Your objective
Given the entries that follow, write out exactly the lines starting at the one containing "r2SCAN+U results" and ending at the one containing "GeSe & - & free-standing", both ends included, and only those.

Input data
Calculated properties

| crystal | case | functional | remark | lower limit of the common logarithm of the Cu(111)-to-SiO2 uptake-rate ratio at 350 °C | upper limit of log10(R_Cu(111)/R_SiO2) for uptake at 350 °C |
|---|---|---|---|---|---|
| bare Cu(111) vs. a-SiO2 (4.1 OH/nm²) | initial uptake of dicarbonyl(methylcyclopentadienyl)(nitrosyl)molybdenum with no inhibitor, precursor pressure of 10 Pa | transition-state theory on r2SCAN+rVV10 (no better than guessing on published processes) | this method missed its lab check on sticking probabilities; first steps on ideal surfaces, not a film's selectivity; one patch of a glass that a learned potential made; the limits are for a further step that takes 1 s or no time; the slab has a lower form; this approach missed its lab check on selectivity | 9.3 | 10.6 |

Computed values

With rVV10, we obtain for Ge substituting for Al (next to 4 P) in Al6P5As (C222) (8.33% Ge) a computed widest gap near the Fermi level of 1.200 eV and a computed gap between filled and empty levels of 0.000 eV.
Calculations on S incorporated on the O sublattice (SO) (site 3 of 4) in Be2La2O5 (No. 15) (1 out of 20) with DSH yield a computed widest gap near the Fermi level of 6.187 eV and a computed gap between filled and empty levels of 6.187 eV.
Calculations on a neutral Zn monovacancy (VZn) (next to 3 Se and 1 Te) in ordered ZnSe0.75Te0.25 (No. 38) (cell size N_atoms = 32) with DD-RSH-CAM (remark: doubtful: a hybrid seldom loses a moment, so this one has probably kept a false state from its start) yield a computed widest gap near the Fermi level of 1.822 eV, a computed gap between filled and empty levels of 0.000 eV, a net spin moment of the cell of 0.000 μB and a largest spin moment on one atom of 0.121 μB.
Calculations on ScIn2AlN4 (No. 38) with HSE06 yield a computed widest gap near the Fermi level of 2.378 eV and a computed gap between filled and empty levels of 2.378 eV.
With HSE06, we obtain for SrAlNbO5 (No. 15) a computed widest gap near the Fermi level of 4.732 eV and a computed gap between filled and empty levels of 4.732 eV.
Calculations on BaH2O7Cl2 (C2/c) with GW (G₀W₀@r2SCAN) yield a computed widest gap near the Fermi level of 9.031 eV and a computed gap between filled and empty levels of 9.031 eV.
With LDA, we obtain for neutral K on the Pb site (KPb) in K2PbHfSe4 (No. 10) (cell size N_atoms = 32) a computed widest gap near the Fermi level of 0.670 eV and a computed gap between filled and empty levels of 0.000 eV.
With RS-DDH, we obtain for Na2HSI (No. 11) a computed widest gap near the Fermi level of 5.633 eV and a computed gap between filled and empty levels of 5.633 eV.
With TASK, we obtain for Bi incorporated on the Se sublattice (BiSe) in ordered ZnS0.75Se0.25 (No. 186) (1 out of 6) (remark: doubtful: the moment doesn't fit the electron count, so bands are partly filled on this k-mesh) a computed widest gap near the Fermi level of 1.619 eV and a computed gap between filled and empty levels of 0.000 eV.
With PBEsol, we obtain for MgZnAl4O8 (No. 160) a computed widest gap near the Fermi level of 3.257 eV and a computed gap between filled and empty levels of 3.257 eV.
Calculations on monoclinic LaTaO4 with PBEsol yield a computed widest gap near the Fermi level of 3.460 eV and a computed gap between filled and empty levels of 3.460 eV.
Calculations on a neutral O vacancy (3-fold site) in BaCaRu2O8 (R-3) (36-atom cell) with HSE06 yield a computed widest gap near the Fermi level of 2.294 eV, a computed gap between filled and empty levels of 2.294 eV, a net spin moment of the cell of 12 μB and a largest spin moment on one atom of 1.024 μB.
Calculations on S incorporated on the O sublattice (SO) in Ca2LaBiO6 (No. 148) (2.38% S doping) with HISS+SOC yield a computed widest gap near the Fermi level of 4.079 eV and a computed gap between filled and empty levels of 4.079 eV.
Calculations on O incorporated on the F sublattice (OF) in K3H2F (No. 139) (1 out of 9) with r2SCAN yield a computed widest gap near the Fermi level of 3.705 eV and a computed gap between filled and empty levels of 0.699 eV.
With HSE06, we obtain for a neutral S monovacancy (VS) (site 2 of 2) in RbKSc2S4 (No. 187) (cell size N_atoms = 32) (remark: doubtful: the result may owe much to the strain of another method's geometry) a computed widest gap near the Fermi level of 2.488 eV.
With HSE06+D3(BJ), we obtain for a neutral Se monovacancy (VSe) (next to 2 Al and 1 P) in AlPSe3 (No. 12) (cell size N_atoms = 30) (remark: doubtful: the moment doesn't fit the electron count, so bands are partly filled on this k-mesh) a computed widest gap near the Fermi level of 0.880 eV, a computed gap between filled and empty levels of 0.000 eV, a net spin moment of the cell of 1 μB and a largest spin moment on one atom of 0.415 μB.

Simulation summary

r²SCAN run on wurtzite GaN [P6₃mc], Pd-for-Ga substitution, energetically preferred configuration in each charge state (remark: not checked against measurements) finished: transition level above valence band (0/-1) = 1.71 eV, pressure coefficient of the transition level's height above the valence band (0/-1) = 6 meV/GPa, pressure coefficient of the transition level's depth below the conduction band (0/-1) = 29 meV/GPa
HSE06 (partly with r2SCAN force constants) + T-matrix and Boltzmann transport run on 3C-SiC [F-43m], Pd on C's site, charge +2, no free-carrier scattering (remark: the same calculation in r2SCAN missed its lab check on dopants that give free carriers; the defect's scattering is probably a little low; may not be converged in the phonon mesh; rough, as it's largely extrapolated to long waves; from a small supercell, whose images affect the defect strongly) finished: lattice thermal conductivity at 300 K (1e21 defects/cm³) = 52.0 W/(m K)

Simulation summary

We ran r²SCAN on KScSe4 (P4/nbm) and found that its r²SCAN energy gap without spin-orbit interaction is 0.46 eV.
Simulation summary

r²SCAN-D4//ωB97X-D3(BJ) run on dipolar dissociation (DD) channel e⁻ + Co(NH2)2 → [NH2]⁻ + [Co(NH2)]⁺ + e⁻ (gas phase) (remark: not checked against measurements) finished: thermochemical threshold energy at 0 K = 10.18 eV
CCSD(T)//ωB97X-D3(BJ) run on Mo(O)HCl⁻ + O dissociation channel of electron attachment to an isolated MoO2HCl molecule (remark: not checked against measurements; some of this molecule's thresholds have a large triples correction) finished: thermochemical threshold energy at 0 K = 4.66 eV
r²SCAN-D4//ωB97X-D3(BJ) run on gas-phase dissociative ionization e⁻ + SnH3(OSiMe3) → SnH2(OSiMe3)⁺ (rearranged) + H + 2 e⁻ (remark: not checked against measurements) finished: thermochemical threshold energy at 0 K = 9.52 eV
ωB97M-V//ωB97X-D3(BJ) run on gas-phase dissociative electron attachment e⁻ + SnMe3(CH2tBu) → SnMe3⁻ + CH2tBu (remark: not checked against measurements) finished: thermochemical threshold energy at 0 K = 1.35 eV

## Si2AsH4 [#148]
r²SCAN results
formation energy: -0.01 eV/atom

## NaAl2O2N [#194]
r²SCAN results
formation energy: -2.33 eV/atom

## Ba8Ni3Ta4O24 [#166]
r2SCAN+U results
formation energy: -2.80 eV/atom

## Ca3ZnO4 [#10]
r²SCAN results
formation energy: -2.76 eV/atom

Calculated properties

PET-OMat-S (machine-learned potential) gives monoclinic Fe$_{2}$Pt$_{2}$CuNi$_{2}$ (space group C2/m) a lowest zone-centre optic mode frequency (negative when imaginary) of 102.9 cm-1.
DFT results

formula & space group & case & measured & theory & remark & result \\
\hline
β-Ti & - & - & - & GGA-PBE & - & density of states N(E) averaged over approximately E$_F$ ± 0.2 eV 2.308 states/eV per atom; Fermi-surface average of v$_F$ 2.950 10⁵ m/s \\
Ga2BP3 & Imm2 & +3% biaxial strain in the (001) plane & - & r2SCAN+D4 & - & static ε$_r$ 11.3 \\
wurtzite AlN & - & - & shear modulus 130 GPa, Young's modulus 345 GPa (hexagonal), C11 411 GPa (wurtzite, single crystal, Brillouin scattering), C12 140 GPa (wurtzite, 300 K), C13 99 GPa & GGA-PBEsol & - & modulus of rigidity (Hill average) 119.0 GPa; modulus of elasticity (Hill average) 298.2 GPa; elastic constant C$_{11}$ 378.6 GPa; elastic constant C$_{12}$ 136.4 GPa; elastic constant C$_{13}$ 106.6 GPa \\
AgNiAsBr & R3m & at 4.5 GPa & - & GGA-PBE & - & density of states N(E) averaged over approximately E$_F$ ± 0.2 eV 0.613 states/eV per atom; Fermi-surface average of v$_F$ 3.474 10⁵ m/s \\
Hf$_6$FeTeS & P-6 & - & - & PET-OMat-S (machine-learned potential) & - & mean atomic volume 19.3 A^3/atom \\
HfTi$_2$Si$_2$ & I4/mmm & (110)-plane biaxial strain: -1.2% & - & GGA-PBEsol & - & density of states N(E) averaged over approximately E$_F$ ± 0.2 eV 0.679 states/eV per atom \\
GeSe & - & free-standing 2D crystal, -0.8% in-plane uniaxial strain perpendicular to the shortest lattice vector & - & LAK & doubtful & IP 6.28 eV \\
rhombohedral BaTiO3 & R3m & - & BaTiO3 (P4mm): band gap 3.2 eV & r²SCAN & - & theoretical band gap 2.74 eV \\
In$_2$Ga$_6$Se$_5$S$_3$ & P3m1 & under uniaxial strain of -1.6% in the [11-20] direction & - & HSE06@PBE & - & theoretical band gap 1.62 eV \\
B2 ScAl & - & (001)-plane biaxial strain: -1.5% & - & LDA & doubtful: differences from other cells or methods may come from unequal k-meshes, smearings or other settings; without LO-TO splitting & highest optical phonon frequency at Γ 300 cm⁻¹ \\
AsSbSeTe2 & - & sheet & - & PET-OMAD-S (machine-learned potential) & - & ΔH$_f$ -0.10 eV atom⁻¹ \\
PdTaNbTe$_6$ & - & free-standing 2D crystal & - & r²SCAN & - & WF 4.71 eV \\
CuPd$_2$AuSn$_2$ & P-3m1 & - & - & r²SCAN & - & mean atomic volume 17.1 A^3/atom \\
HfNbO6Sr2 & P4/mmm, #123 & - & - & GGA-PBEsol & - & mean atomic volume 13.4 A^3/atom \\
NiPt & Pm-3m & - & - & revPBE & doubtful: it includes the strain energy of another functional's geometry & energy per atom referenced to the CuPt-type structure 56.02 meV atom⁻¹ \\
Pt3In & Pm-3m & on the lattice of Pt3Ag & - & BLYP & - & compression modulus 201 GPa \\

DFT results

- Sc<sub>3</sub>Hf<sub>2</sub>ZrRu<sub>3</sub>Ir<sub>3</sub> (space group Imm2), -1.5% biaxial strain in the (010) plane: DFT-PBEsol density of states within about 0.4 eV of the Fermi level 0.320 states/eV per atom, energy relative to the unstrained cell 8.027 meV/atom, mean in-plane stress, positive in tension -5.382 GPa
- Ni<sub>11</sub>Si<sub>5</sub> (space group Pm-3m): DFT-PBEsol density of states within about 0.4 eV of the Fermi level 0.589 states/eV per atom, elastic constant C11 223.8 GPa, elastic constant C12 228.6 GPa, elastic constant C44 126.6 GPa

Worked solution
r2SCAN+U results
formation energy: -2.80 eV/atom

## Ca3ZnO4 [#10]
r²SCAN results
formation energy: -2.76 eV/atom

Calculated properties

PET-OMat-S (machine-learned potential) gives monoclinic Fe$_{2}$Pt$_{2}$CuNi$_{2}$ (space group C2/m) a lowest zone-centre optic mode frequency (negative when imaginary) of 102.9 cm-1.
DFT results

formula & space group & case & measured & theory & remark & result \\
\hline
β-Ti & - & - & - & GGA-PBE & - & density of states N(E) averaged over approximately E$_F$ ± 0.2 eV 2.308 states/eV per atom; Fermi-surface average of v$_F$ 2.950 10⁵ m/s \\
Ga2BP3 & Imm2 & +3% biaxial strain in the (001) plane & - & r2SCAN+D4 & - & static ε$_r$ 11.3 \\
wurtzite AlN & - & - & shear modulus 130 GPa, Young's modulus 345 GPa (hexagonal), C11 411 GPa (wurtzite, single crystal, Brillouin scattering), C12 140 GPa (wurtzite, 300 K), C13 99 GPa & GGA-PBEsol & - & modulus of rigidity (Hill average) 119.0 GPa; modulus of elasticity (Hill average) 298.2 GPa; elastic constant C$_{11}$ 378.6 GPa; elastic constant C$_{12}$ 136.4 GPa; elastic constant C$_{13}$ 106.6 GPa \\
AgNiAsBr & R3m & at 4.5 GPa & - & GGA-PBE & - & density of states N(E) averaged over approximately E$_F$ ± 0.2 eV 0.613 states/eV per atom; Fermi-surface average of v$_F$ 3.474 10⁵ m/s \\
Hf$_6$FeTeS & P-6 & - & - & PET-OMat-S (machine-learned potential) & - & mean atomic volume 19.3 A^3/atom \\
HfTi$_2$Si$_2$ & I4/mmm & (110)-plane biaxial strain: -1.2% & - & GGA-PBEsol & - & density of states N(E) averaged over approximately E$_F$ ± 0.2 eV 0.679 states/eV per atom \\
GeSe & - & free-standing 2D crystal, -0.8% in-plane uniaxial strain perpendicular to the shortest lattice vector & - & LAK & doubtful & IP 6.28 eV \\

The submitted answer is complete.